As much as your main support should be from your partner, do not feel as though you need to isolate yourself from other friends, family or support networks. Overcoming problems should be something you do together, but in certain cases it can be helpful to seek guidance from an impartial source too. If an affair has occurred in the relationship for example, you may find it difficult to speak your partner and could benefit from discussing your feelings and situation with a counselor. Disasters can often cause internal confusion and uncertainty about the future so an impartial third party may be able to help you unify your thoughts and feelings before going back and discussing them with your partner.

Never be cruel

Sometimes disasters can bring out the worst in people. High pressure situations can cause severe amounts of stress and anger that can lead rows and bad feeling between couples. In the aftermath of a disaster do not play the blame game and do not be cruel to one another. If you have suffered some sort of layoff or financial disaster it can be easy to feel aggrieved with the person responsible and you may find that after the heated arguments of the initial event have died down, snide comments and reproachful remarks still linger. All this will do is cause bad feeling, distance and tension between you. If you make the decision to stay together then you have to try and leave blame and accusation behind. If you feel the need to express your disappointment or upset towards a partner then so be it, but try to do it respectfully if you want the relationship to continue.

Move on

If you have overcome a disaster and are still together then you have to begin looking towards the future. Sometimes this isn't easy. Certain disasters may change your life immeasurably and things will never be the same as they were before. But living in the past and dwelling on things that cannot be changed will not help you as individuals or as a couple to move forward with your lives. Getting back to normality may mean gradually introducing some of the things you used to do pre-disaster back into your lives or it may mean creating a whole new sense of normality with a new home or new pastimes. Either way try to remember that you are the same couple and that you have made it through the worst of times together. Do not let the past cloud your future together after all of your hard work.

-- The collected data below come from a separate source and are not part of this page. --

Al -5.294 0.28 21.389
Al -12.005 -4.603 21.525
Al -8.768 -2.244 21.547
Al -9.277 -4.886 22.194
Al -5.96 -2.376 22.227
Al -2.547 0.059 22.199
Cu -6.958 5.436 22.448
Cu -13.729 0.558 22.468
Cu -10.378 3.016 22.468
Al -12.084 -1.506 22.61
Al -5.291 3.448 22.588
Al -8.738 1.023 22.777
Cu -14.585 -1.693 23.387
Cu -11.239 0.751 23.379
Cu -7.824 3.236 23.379
Al -6.619 -4.78 23.512
Cu -13.068 -3.573 23.537
Al -3.252 -2.331 23.527
Al -16.08 0.104 23.525
Cu -6.29 1.345 23.518
Cu -9.697 -1.122 23.556
Cu -4.763 -0.551 23.642
Cu -11.511 -5.481 23.694
Cu -8.126 -3.018 23.73
Al -10.635 -3.251 24.359
Al -7.253 -0.801 24.359
Al -3.872 1.649 24.359
Cu -8.974 -5.233 24.643
Cu -5.592 -2.783 24.643
Cu -2.211 -0.333 24.643
Al -13.43 0.157 24.84
Al -10.048 2.607 24.84
Al -6.667 5.057 24.84
Al -14.021 -2.431 25.636
Al -10.639 0.019 25.636
Al -7.258 2.469 25.636
Cu -12.389 -4.393 25.834
Cu -9.008 -1.943 25.834
Cu -5.626 0.507 25.834
Al -10.731 -6.374 26.119
Al -7.349 -3.924 26.119
Al -3.968 -1.474 26.119
Cu -9.863 -4.152 26.749
Cu -6.482 -1.702 26.749
Cu -3.1 0.749 26.749
Cu -14.404 1.293 26.9
Cu -11.022 3.743 26.9
Cu -7.641 6.193 26.9
Al -11.362 -2.381 26.998
Al -7.981 0.069 26.998
Al -4.599 2.519 26.998
Cu -12.852 -0.588 27.07
Cu -9.47 1.862 27.07
Cu -6.089 4.312 27.07
Al -15.403 -0.785 27.802
Al -12.022 1.665 27.802
Al -8.64 4.115 27.802
Cu -13.73 -2.786 28.028
Cu -10.349 -0.336 28.028
Cu -6.967 2.115 28.028
Al -12.071 -4.806 28.241
Al -8.69 -2.356 28.241
Al -5.308 0.094 28.241
Al -9.313 -5.036 28.957
Al -5.931 -2.586 28.957
Al -2.55 -0.136 28.957
Cu -13.754 0.477 29.191
Cu -10.373 2.927 29.191
Cu -6.991 5.377 29.191
Al -12.132 -1.491 29.61
Al -8.751 0.959 29.61
Al -5.369 3.409 29.61
Cu -14.604 -1.77 30.236
Cu -11.223 0.68 30.236
Cu -7.841 3.13 30.236
Cu -13.045 -3.671 30.26
Cu -9.663 -1.221 30.26
Cu -6.282 1.229 30.26
Cu -11.529 -5.565 30.483
Cu -8.148 -3.115 30.483
Cu -4.766 -0.665 30.483
Al -16.113 -0.028 30.675
Al -12.731 2.422 30.675
Al -9.35 4.872 30.675
Al -10.597 -3.378 30.883
Al -7.216 -0.928 30.883
Al -3.834 1.523 30.883
Cu -8.989 -5.314 31.332
Cu -5.607 -2.864 31.332
Cu -2.226 -0.414 31.332
Al -13.489 0.034 31.596
Al -10.108 2.484 31.596
Al -6.726 4.934 31.596

The strained slab of C2/m CuAl(10-1) alone (60 Al and 60 Cu atoms), relaxed in r2SCAN+rVV10:
120
Lattice="-6.0867 7.3502 0 -10.1445 -7.3502 0 0 0 25.92" pbc="T T F"
Al -13.991 -2.26 6.593
Al -10.608 0.189 6.592
Al -7.23 2.638 6.594
Cu -12.4 -4.286 6.826
Cu -9.017 -1.836 6.825
Cu -5.637 0.613 6.825
Al -10.788 -6.227 7.292
Al -7.406 -3.778 7.292
Al -4.024 -1.327 7.292
Al -11.357 -2.222 7.477
Al -7.976 0.226 7.484
Al -4.596 2.678 7.475
Cu -9.857 -4.039 7.686
Cu -6.475 -1.589 7.685
Cu -3.094 0.862 7.686
Cu -8.339 -5.939 7.888
Cu -4.958 -3.489 7.888
Cu -1.577 -1.039 7.888
Cu -12.853 -0.491 7.984
Cu -9.472 1.961 7.981
Cu -6.09 4.41 7.984
Al -15.331 -0.763 8.588
Al -11.949 1.687 8.587
Al -8.568 4.138 8.588
Cu -13.734 -2.737 9.005
Cu -10.351 -0.286 9.005
Cu -6.971 2.164 9.006
Al -12.075 -4.566 9.208
Al -8.694 -2.116 9.207
Al -5.312 0.335 9.207
Al -9.329 -4.797 9.934
Al -5.947 -2.346 9.934
Al -2.566 0.104 9.934
Cu -13.749 0.552 10.164
Cu -10.367 3.002 10.164
Cu -6.986 5.452 10.164
Al -12.082 -1.462 10.378
Al -8.701 0.989 10.38
Al -5.319 3.438 10.379
Cu -14.622 -1.671 11.123
Cu -11.24 0.779 11.123
Cu -7.859 3.23 11.123
Al -10.011 -7.22 11.209
Al -6.63 -4.77 11.208
Al -3.248 -2.32 11.209
Cu -13.071 -3.549 11.285
Cu -9.689 -1.099 11.285
Cu -6.307 1.351 11.286
Cu -11.521 -5.451 11.418
Cu -8.14 -3.001 11.418
Cu -4.758 -0.551 11.417
Al -10.645 -3.236 12.078
Al -7.263 -0.786 12.078
Al -3.882 1.665 12.078
Cu -8.984 -5.218 12.362
Cu -5.602 -2.768 12.362
Cu -2.221 -0.318 12.362
Al -13.439 0.172 12.559
Al -10.058 2.622 12.559
Al -6.676 5.072 12.559
Al -14.031 -2.416 13.356
Al -10.649 0.034 13.356
Al -7.268 2.484 13.356
Cu -12.399 -4.378 13.554
Cu -9.018 -1.928 13.554
Cu -5.636 0.522 13.554
Al -10.741 -6.359 13.839
Al -7.359 -3.909 13.839
Al -3.978 -1.459 13.839
Cu -9.873 -4.136 14.468
Cu -6.492 -1.686 14.468
Cu -3.11 0.764 14.468
Cu -14.414 1.308 14.62
Cu -11.032 3.758 14.62
Cu -7.651 6.208 14.62
Al -11.372 -2.366 14.717
Al -7.991 0.084 14.717
Al -4.609 2.534 14.717
Cu -12.861 -0.573 14.789
Cu -9.48 1.877 14.789
Cu -6.098 4.328 14.789
Al -15.413 -0.77 15.521
Al -12.032 1.68 15.521
Al -8.65 4.13 15.521
Cu -13.74 -2.771 15.748
Cu -10.358 -0.321 15.748
Cu -6.977 2.13 15.748
Al -12.081 -4.791 15.961
Al -8.7 -2.341 15.961
Al -5.318 0.109 15.961
Al -9.323 -5.021 16.677
Al -5.941 -2.571 16.677
Al -2.56 -0.121 16.677
Cu -13.764 0.492 16.91
Cu -10.383 2.942 16.91
Cu -7.001 5.392 16.91
Al -12.142 -1.476 17.329
Al -8.761 0.974 17.329
Al -5.379 3.424 17.329
Cu -13.055 -3.656 17.98
Cu -14.614 -1.755 17.956
Cu -9.673 -1.206 17.98
Cu -11.232 0.695 17.956
Cu -6.292 1.244 17.98
Cu -7.851 3.145 17.956
Cu -11.539 -5.55 18.202
Cu -8.157 -3.1 18.202
Cu -4.776 -0.65 18.202
Al -16.122 -0.013 18.394
Al -12.741 2.437 18.394
Al -9.359 4.887 18.394
Al -10.607 -3.362 18.603
Al -7.226 -0.912 18.603
Al -3.844 1.538 18.603
Cu -8.999 -5.299 19.052
Cu -5.617 -2.849 19.052
Cu -2.236 -0.399 19.052
Al -13.499 0.049 19.315
Al -10.118 2.499 19.315
Al -6.736 4.949 19.315

The interface (60 Al, 12 Bi, 60 Cu, 24 La and 24 O atoms), relaxed in r2SCAN+rVV10:
180
Lattice="-6.0867 7.3502 0 -10.1445 -7.3502 0 0 0 38.4" pbc="T T F"
Bi -10.148 -4.334 7.135
Bi -6.09 -4.334 7.135
Bi -8.119 3.016 7.135
Bi -4.061 3.016 7.135
O -12.172 -0.755 7.254
O -8.114 -0.755 7.254
O -4.056 -0.755 7.254
O -6.085 6.595 7.254
La -14.201 0.27 7.436
La -10.143 0.27 7.436
La -6.085 0.27 7.436
La -2.028 0.27 7.436
La -12.173 -2.332 8.933
La -8.116 -2.332 8.933
La -4.058 -2.332 8.933
La -6.087 5.018 8.933
O -14.201 -1.139 9.29
O -10.144 -1.139 9.29
O -6.086 -1.139 9.29
O -2.028 -1.139 9.29
Bi -10.143 -5.125 10.044
Bi -12.172 2.225 10.044
Bi -8.114 2.225 10.044
Bi -4.057 2.225 10.044
O -12.172 -1.705 11.273
O -8.114 -1.705 11.273
O -4.056 -1.705 11.273
O -6.085 5.646 11.273
La -14.202 -0.546 11.546
La -10.145 -0.546 11.546
La -6.087 -0.547 11.546
La -2.029 -0.546 11.546
La -6.067 3.819 12.659
La -12.139 -3.485 12.801
La -10.167 3.891 12.771
La -8.127 -3.403 12.896
O -14.178 -2.391 13.147
O -8.105 4.991 13.128
O -6.099 -2.274 13.247
O -10.149 -2.296 13.29
Bi -8.4 1.027 14.072
Bi -3.855 0.996 14.104
Bi -9.768 -6.3 14.266
Bi -12.49 1.063 14.276
O -6.095 4.34 14.99
O -4.053 -2.778 15.104
O -12.169 -2.983 15.18
O -8.064 -2.781 15.312
La -8.049 5.614 15.334
La -14.207 -1.883 15.433
La -6.057 -1.635 15.487
La -10.185 -1.8 15.626
La -6.159 2.356 16.145
La -10.136 2.726 16.535
La -12.184 -4.838 16.664
O -8.07 3.694 16.829
La -8.028 -4.566 16.9
O -4.178 3.563 16.893
O -10.164 -3.778 17
O -5.883 -3.32 17.275
Al -11.731 0.507 18.206
Al -14.422 -0.42 18.489
Al -7.465 4.14 18.453
Al -4.862 3.479 18.58
Al -8.922 0.637 18.804
Cu -10.517 -3.797 19.037
Al -12.22 -1.909 18.992
Al -5.749 -3.177 19.099
Cu -3.806 1.203 19.106
Cu -7.324 -1.183 19.178
Al -2.31 -0.789 19.183
Al -6.164 0.941 19.52
Al -9.088 -5.684 19.901
Al -9.612 -1.7 19.949
Cu -4.806 -1.028 19.996
Cu -1.373 1.322 20.012
Cu -8.085 -3.477 20.057
Cu -12.674 1.934 20.066
Cu -9.34 4.428 20.1
Al -2.739 3.173 20.174
Cu -7.836 2.47 20.319
Cu -4.291 5.019 20.348
Cu -5.984 6.792 20.291
Cu -11.107 0.013 20.551
Al -10.296 2.3 20.816
Al -13.567 -0.199 21.106
Al -6.842 4.644 21.067
Cu -5.169 2.719 21.192
Cu -8.622 0.257 21.278
Cu -11.992 -2.176 21.429
Al -10.329 -3.966 21.527
Al -6.899 -1.601 21.492
Al -3.584 0.765 21.473
Al -4.179 -1.815 22.232
Al -7.565 -4.266 22.258
Al -0.828 0.656 22.277
Cu -12.001 1.174 22.516
Cu -8.68 3.564 22.472
Cu -5.254 6 22.534
Al -6.932 1.555 22.606
Al -10.309 -0.907 22.797
Al -3.609 4.009 22.78
Cu -9.472 1.342 23.431
Cu -12.867 -1.087 23.493
Cu -6.122 3.762 23.463
Cu -11.322 -2.99 23.648
Cu -7.91 -0.525 23.592
Al -14.38 0.688 23.598
Cu -4.57 1.895 23.578
Al -10.964 3.15 23.552
Al -7.61 5.574 23.563
Cu -9.786 -4.885 23.749
Cu -6.39 -2.439 23.735
Cu -3.019 0.012 23.726
Al -8.897 -2.676 24.412
Al -5.515 -0.226 24.412
Al -2.134 2.224 24.412
Cu -7.236 -4.659 24.696
Cu -3.854 -2.208 24.696
Cu -0.473 0.242 24.696
Al -11.691 0.731 24.892
Al -8.31 3.181 24.892
Al -4.928 5.631 24.892
Al -12.283 -1.857 25.689
Al -8.901 0.593 25.689
Al -5.52 3.044 25.689
Cu -10.651 -3.819 25.887
Cu -7.27 -1.369 25.887
Cu -3.888 1.081 25.887
Al -8.993 -5.8 26.172
Al -5.611 -3.35 26.172
Al -2.23 -0.9 26.172
Cu -8.118 -3.578 26.782
Cu -4.737 -1.128 26.782
Cu -1.355 1.322 26.782
Al -9.63 -1.815 27.048
Al -6.248 0.635 27.048
Cu -12.655 1.86 26.954
Al -2.867 3.085 27.048
Cu -9.274 4.31 26.954
Cu -5.892 6.76 26.954
Cu -11.126 -0.006 27.174
Cu -7.744 2.444 27.174
Cu -4.363 4.894 27.174
Al -13.678 -0.192 27.868
Al -10.297 2.258 27.868
Al -6.915 4.708 27.868
Cu -11.952 -2.266 28.01
Cu -8.571 0.185 28.01
Cu -5.189 2.635 28.01
Al -10.324 -4.249 28.298
Al -6.942 -1.798 28.298
Al -3.561 0.651 28.298
Al -7.565 -4.481 28.968
Al -4.184 -2.031 28.968
Al -0.802 0.419 28.968
Cu -12.03 1.06 29.443
Cu -8.649 3.51 29.443
Cu -5.267 5.96 29.443
Al -10.424 -0.894 29.659
Al -7.043 1.556 29.659
Al -3.661 4.006 29.659
Cu -12.87 -1.179 30.026
Cu -9.489 1.271 30.026
Cu -6.107 3.721 30.026
Cu -11.332 -3.09 30.278
Cu -7.951 -0.64 30.278
Cu -4.569 1.81 30.278
Cu -9.808 -4.999 30.544
Cu -6.426 -2.549 30.544
Cu -3.045 -0.099 30.544
Al -14.38 0.507 30.668
Al -10.999 2.957 30.668
Al -7.617 5.407 30.668
Al -8.894 -2.794 30.858
Al -5.512 -0.344 30.858
Al -2.131 2.106 30.858
Cu -7.327 -4.718 31.311
Cu -3.945 -2.268 31.311
Cu -0.564 0.182 31.311

Relaxed structures from a DFT study of GeH4 adsorbed on α-cristobalite SiO2(101) with 4.9 Si-CH3 per nm²

They can include metastable forms and reference structures, such as a clean host or a free molecule. Learned potentials proposed many of the starting structures, and made any amorphous part.

A slab (C8GeH36O56Si32), relaxed in r2SCAN+rVV10 with the first 40 atoms held:
133
Lattice="12.8567 0 0 -2.0524 12.6918 0 0 0 26" pbc="T T F"
H 7.08 2.814 5
H 3.353 5.987 5
H -0.375 9.16 5
H 8.755 12.333 5
H 1.73 0.184 5.474
H 10.859 3.357 5.474
H 7.132 6.53 5.474
H 3.405 9.703 5.474
O 5.86 1.102 6.332
O 2.133 4.275 6.332
O 11.262 7.448 6.332
O 7.535 10.621 6.332
Si 6.589 2.542 6.355
Si 2.862 5.715 6.355
Si -0.866 8.888 6.355
Si 8.264 12.061 6.355
Si 2.254 0.294 6.843
O 9.267 0.518 6.773
Si 11.383 3.467 6.843
O 5.539 3.691 6.773
Si 7.656 6.64 6.843
O 1.812 6.864 6.773
Si 3.929 9.813 6.843
O 10.941 10.037 6.773
O 0 2.816 6.898
O 9.129 5.989 6.898
O 5.402 9.162 6.898
O 1.675 12.335 6.898
Si 5.232 0.017 7.345
O 2.383 1.84 7.29
Si 1.505 3.19 7.345
O 11.512 5.013 7.29
Si 10.634 6.363 7.345
O 7.785 8.186 7.29
Si 6.907 9.536 7.345
O 4.058 11.358 7.29
O 7.806 2.577 7.414
O 4.078 5.75 7.414
O 0.351 8.923 7.414
O 9.48 12.096 7.414
Si 9.104 1.72 7.843
Si 5.375 4.893 7.841
Si 1.648 8.066 7.841
Si 10.777 11.239 7.84
O 10.408 2.673 7.865
O 6.68 5.846 7.865
O 2.954 9.018 7.865
O -0.774 12.191 7.865
O 5.273 0.633 8.841
O 1.552 3.811 8.839
O 10.672 6.978 8.843
O 6.951 10.152 8.841
O 8.901 1.125 9.327
O 5.163 4.293 9.32
O 1.436 7.468 9.322
O 10.563 10.638 9.319
Si 4.737 0.361 10.338
O 0.255 2.11 10.341
Si 1.012 3.535 10.334
Si 10.142 6.707 10.342
Si 6.415 9.879 10.338
O 9.391 5.279 10.369
O 5.663 8.452 10.361
O 1.932 11.626 10.362
O 11.005 0.595 10.849
Si 9.54 1.273 10.802
O 3.704 1.525 10.764
O 7.274 3.762 10.826
Si 5.811 4.444 10.79
O -0.02 4.7 10.763
O 3.549 6.937 10.824
Si 2.086 7.618 10.792
O 9.111 7.872 10.773
O -0.18 10.106 10.819
Si -1.642 10.792 10.787
O 5.377 11.041 10.76
O 9.687 2.822 11.246
O 5.967 5.996 11.223
O 2.238 9.17 11.227
O -1.481 12.345 11.211
Si 12.505 0.986 11.341
Si 5.039 7.325 11.347
Si 1.307 10.498 11.346
O 5.95 0.393 11.41
O 2.219 3.559 11.414
Si 8.761 4.155 11.355
O 11.357 6.74 11.412
O 7.625 9.913 11.414
O 8.565 0.513 11.84
O 4.837 3.698 11.837
O 1.116 6.868 11.841
O 10.243 10.05 11.838
Si 5.212 12.236 11.849
Si 3.542 2.721 11.853
Si -0.182 5.895 11.852
Si 8.947 9.073 11.856
C 12.481 1.576 13.091
C 8.671 4.741 13.102
C 4.964 7.896 13.1
C 1.22 11.073 13.097
H 7.861 5.466 13.2
H 4.125 8.583 13.227
H 0.38 11.76 13.214
H 0.502 2.174 13.339
H 11.599 2.196 13.261
H 9.591 5.22 13.436
H 5.87 8.415 13.414
H 2.123 11.595 13.417
C 3.378 2.084 13.573
C -0.357 5.256 13.571
C 8.78 8.446 13.579
H 4.212 10.861 13.636
C 5.02 11.59 13.563
H 2.579 1.35 13.672
H 11.706 4.514 13.657
H 7.978 7.716 13.682
H 12.441 0.729 13.779
H 8.457 3.906 13.773
H 4.806 7.047 13.769
H 1.058 10.226 13.768
H 4.313 1.608 13.877
H 0.577 4.787 13.886
H 9.712 7.966 13.886
H 5.941 11.099 13.883
H 3.179 2.902 14.269
H -0.573 6.071 14.265
H 8.586 9.27 14.27
H 4.808 12.402 14.262
H 9.184 1.583 14.56
H 8.294 12.095 14.772
Ge 9.805 0.6 15.539
H 10.942 1.276 16.291
H 8.751 0.131 16.531

A slab (C8GeH36O56Si32), relaxed in r2SCAN+rVV10 with the first 40 atoms held:
133
Lattice="12.8567 0 0 -2.0524 12.6918 0 0 0 26" pbc="T T F"
H 7.08 2.814 5
H 3.353 5.987 5
H -0.375 9.16 5
H 8.755 12.333 5
H 1.73 0.184 5.474
H 10.859 3.357 5.474
H 7.132 6.53 5.474
H 3.405 9.703 5.474
O 5.86 1.102 6.332
O 2.133 4.275 6.332
O 11.262 7.448 6.332
O 7.535 10.621 6.332
Si 6.589 2.542 6.355
Si 2.862 5.715 6.355
Si -0.866 8.888 6.355
Si 8.264 12.061 6.355
Si 2.254 0.294 6.843
O 9.267 0.518 6.773
Si 11.383 3.467 6.843
O 5.539 3.691 6.773
Si 7.656 6.64 6.843
O 1.812 6.864 6.773
Si 3.929 9.813 6.843
O 10.941 10.037 6.773
O 0 2.816 6.898
O 9.129 5.989 6.898
O 5.402 9.162 6.898
O 1.675 12.335 6.898
Si 5.232 0.017 7.345
O 2.383 1.84 7.29
Si 1.505 3.19 7.345
O 11.512 5.013 7.29
Si 10.634 6.363 7.345
O 7.785 8.186 7.29
Si 6.907 9.536 7.345
O 4.058 11.358 7.29
O 7.806 2.577 7.414
O 4.078 5.75 7.414
O 0.351 8.923 7.414
O 9.48 12.096 7.414
Si 9.104 1.719 7.843
Si 5.375 4.893 7.841
Si 1.648 8.066 7.841
Si 10.777 11.239 7.841
O 10.408 2.674 7.865
O 6.68 5.846 7.865
O 2.954 9.018 7.865
O -0.774 12.191 7.865
O 5.271 0.633 8.841
O 1.55 3.817 8.837
O 10.674 6.975 8.842
O 6.953 10.149 8.842
O 8.905 1.121 9.327
O 5.162 4.294 9.32
O 1.435 7.471 9.323
O 10.56 10.643 9.321
Si 4.731 0.367 10.338
O 0.244 2.116 10.327
Si 1.004 3.541 10.329
Si 10.135 6.717 10.341
Si 6.411 9.888 10.339
O 9.371 5.296 10.379
O 5.653 8.464 10.372
O 1.926 11.632 10.367
O 5.381 11.062 10.745
Si 9.538 1.28 10.804
O 3.699 1.534 10.759
O 7.267 3.764 10.833
Si 5.806 4.449 10.792
O -0.028 4.705 10.76
O 3.543 6.944 10.831
Si 2.08 7.624 10.795
O 9.112 7.895 10.753
O -0.188 10.112 10.824
Si -1.648 10.801 10.79
O 11.002 0.601 10.868
O 9.689 2.834 11.23
O 5.963 6.002 11.22
O 2.23 9.176 11.231
O -1.485 12.355 11.212
Si 12.506 0.999 11.343
O 5.944 0.403 11.411
O 2.208 3.563 11.412
Si 8.755 4.16 11.358
O 11.347 6.746 11.414
Si 5.034 7.331 11.352
O 7.617 9.921 11.421
Si 1.3 10.505 11.35
O 8.557 0.533 11.846
O 4.827 3.707 11.838
O 1.107 6.873 11.84
O 10.234 10.064 11.844
Si 5.209 12.247 11.844
Si 3.533 2.727 11.85
Si -0.191 5.9 11.851
Si 8.942 9.081 11.853
C 12.517 1.61 13.087
C 8.674 4.715 13.116
C 4.96 7.889 13.108
C 1.208 11.08 13.102
H 7.836 5.402 13.247
H 4.15 8.61 13.232
H 0.363 11.761 13.216
H 11.572 2.107 13.321
H 0.463 2.328 13.262
H 9.581 5.227 13.44
H 5.884 8.365 13.44
H 2.106 11.609 13.423
C 5.02 11.573 13.546
C 3.364 2.089 13.569
C -0.368 5.263 13.57
H 7.998 7.658 13.634
C 8.778 8.415 13.561
H 4.165 10.903 13.626
H 2.552 1.369 13.668
H 11.711 4.505 13.653
H 12.648 0.783 13.787
H 8.511 3.858 13.774
H 4.757 7.04 13.766
H 1.05 10.233 13.773
H 5.911 11.003 13.817
H 4.291 1.597 13.871
H 0.574 4.817 13.897
H 9.721 7.954 13.865
H 8.513 11.798 13.909
H 3.179 2.91 14.266
H -0.607 6.078 14.257
H 8.55 9.211 14.272
H 4.896 12.376 14.277
H 9.528 0.995 15.145
Ge 8.217 12.367 15.287
H 9.522 12.597 16.037
H 7.361 11.385 16.074

A slab (C8GeH36O56Si32), relaxed in r2SCAN+rVV10 with the first 40 atoms held:
133
Lattice="12.8567 0 0 -2.0524 12.6918 0 0 0 26" pbc="T T F"
H 7.08 2.814 5
H 3.353 5.987 5
H -0.375 9.16 5
H 8.755 12.333 5
H 1.73 0.184 5.474
H 10.859 3.357 5.474
H 7.132 6.53 5.474
H 3.405 9.703 5.474
O 5.86 1.102 6.332
O 2.133 4.275 6.332
O 11.262 7.448 6.332
O 7.535 10.621 6.332
Si 6.589 2.542 6.355
Si 2.862 5.715 6.355
Si -0.866 8.888 6.355
Si 8.264 12.061 6.355
Si 2.254 0.294 6.843
O 9.267 0.518 6.773
Si 11.383 3.467 6.843
O 5.539 3.691 6.773
Si 7.656 6.64 6.843
O 1.812 6.864 6.773
Si 3.929 9.813 6.843
O 10.941 10.037 6.773
O 0 2.816 6.898
O 9.129 5.989 6.898
O 5.402 9.162 6.898
O 1.675 12.335 6.898
Si 5.232 0.017 7.345
O 2.383 1.84 7.29
Si 1.505 3.19 7.345
O 11.512 5.013 7.29
Si 10.634 6.363 7.345
O 7.785 8.186 7.29
Si 6.907 9.536 7.345
O 4.058 11.358 7.29
O 7.806 2.577 7.414
O 4.078 5.75 7.414
O 0.351 8.923 7.414
O 9.48 12.096 7.414
Si 9.104 1.72 7.841
Si 5.375 4.893 7.841
Si 1.648 8.065 7.841
Si 10.778 11.239 7.841
O 10.409 2.673 7.865
O 6.681 5.845 7.865
O 2.953 9.018 7.865
O -0.774 12.191 7.865
O 5.277 0.633 8.841
O 1.551 3.809 8.84
O 10.674 6.98 8.842
O 6.948 10.155 8.841
O 8.897 1.126 9.324
O 5.16 4.294 9.321
O 1.434 7.464 9.32
O 10.566 10.637 9.32
Si 4.746 0.35 10.339
O 0.278 2.094 10.347
Si 1.023 3.525 10.338
Si 10.152 6.696 10.342
O 5.681 8.434 10.348
Si 6.422 9.867 10.339
O 9.414 5.261 10.36
O 1.946 11.613 10.353
O 11.013 0.592 10.825
Si 9.546 1.265 10.795
O 3.71 1.508 10.774
O 7.283 3.761 10.806
Si 5.817 4.437 10.788
O -0.015 4.68 10.777
O 3.556 6.93 10.809
Si 2.091 7.608 10.787
O 9.111 7.848 10.785
O -0.172 10.102 10.815
Si -1.636 10.781 10.788
O 5.377 11.015 10.783
O 5.967 5.986 11.233
O 2.243 9.159 11.227
O -1.483 12.332 11.227
Si 12.507 0.976 11.34
O 9.688 2.812 11.253
Si 8.767 4.149 11.346
Si 5.043 7.319 11.338
Si 1.317 10.49 11.341
O 5.96 0.38 11.41
O 2.237 3.555 11.411
O 11.371 6.734 11.407
O 7.637 9.901 11.408
O 8.579 0.496 11.83
O 4.855 3.678 11.837
O 1.13 6.851 11.838
O 10.255 10.026 11.835
Si 3.553 2.71 11.856
Si -0.174 5.885 11.856
Si 8.953 9.058 11.859
Si 5.222 12.225 11.857
C 12.445 1.571 13.085
C 8.654 4.755 13.084
H 7.905 5.548 13.137
C 4.953 7.917 13.081
C 1.239 11.073 13.09
H 11.641 2.301 13.188
H 4.134 8.633 13.176
H 0.406 11.768 13.207
H 0.516 2.052 13.398
H 5.868 8.415 13.405
H 2.149 11.588 13.403
H 9.596 5.155 13.461
C 3.388 2.085 13.58
C -0.351 5.262 13.58
C 8.783 8.452 13.589
C 5.054 11.621 13.589
H 2.601 1.338 13.681
H 8.333 3.949 13.747
H 11.704 4.531 13.678
H 7.959 7.751 13.712
H 4.26 10.883 13.704
H 12.24 0.743 13.766
H 4.754 7.087 13.763
H 1.072 10.232 13.766
H 4.328 1.626 13.892
H 0.578 4.784 13.897
H 9.703 7.947 13.893
H 5.991 11.159 13.91
H 9.239 1.46 14.252
H 3.172 2.905 14.268
H -0.554 6.086 14.268
H 8.622 9.291 14.27
H 4.844 12.455 14.263
Ge 9.634 1.752 15.689
H 10.509 2.995 15.735
H 10.404 0.57 16.259
H 8.383 1.988 16.526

1 smart person said something:

  1. I feel as if Tammy's Levaquin disaster was the catalyst for the Hoombah, our job transformation, our fitness and many other improvements. By using the techniques you discuss above, such as communicating and sympathy/empathy, we moved past it and our better future is happening now. Your tips really do work and even ought to be considered critical to coming out of a disaster intact. Great post as usual, Rosemary! Have a Pop Tart Wednesday!!!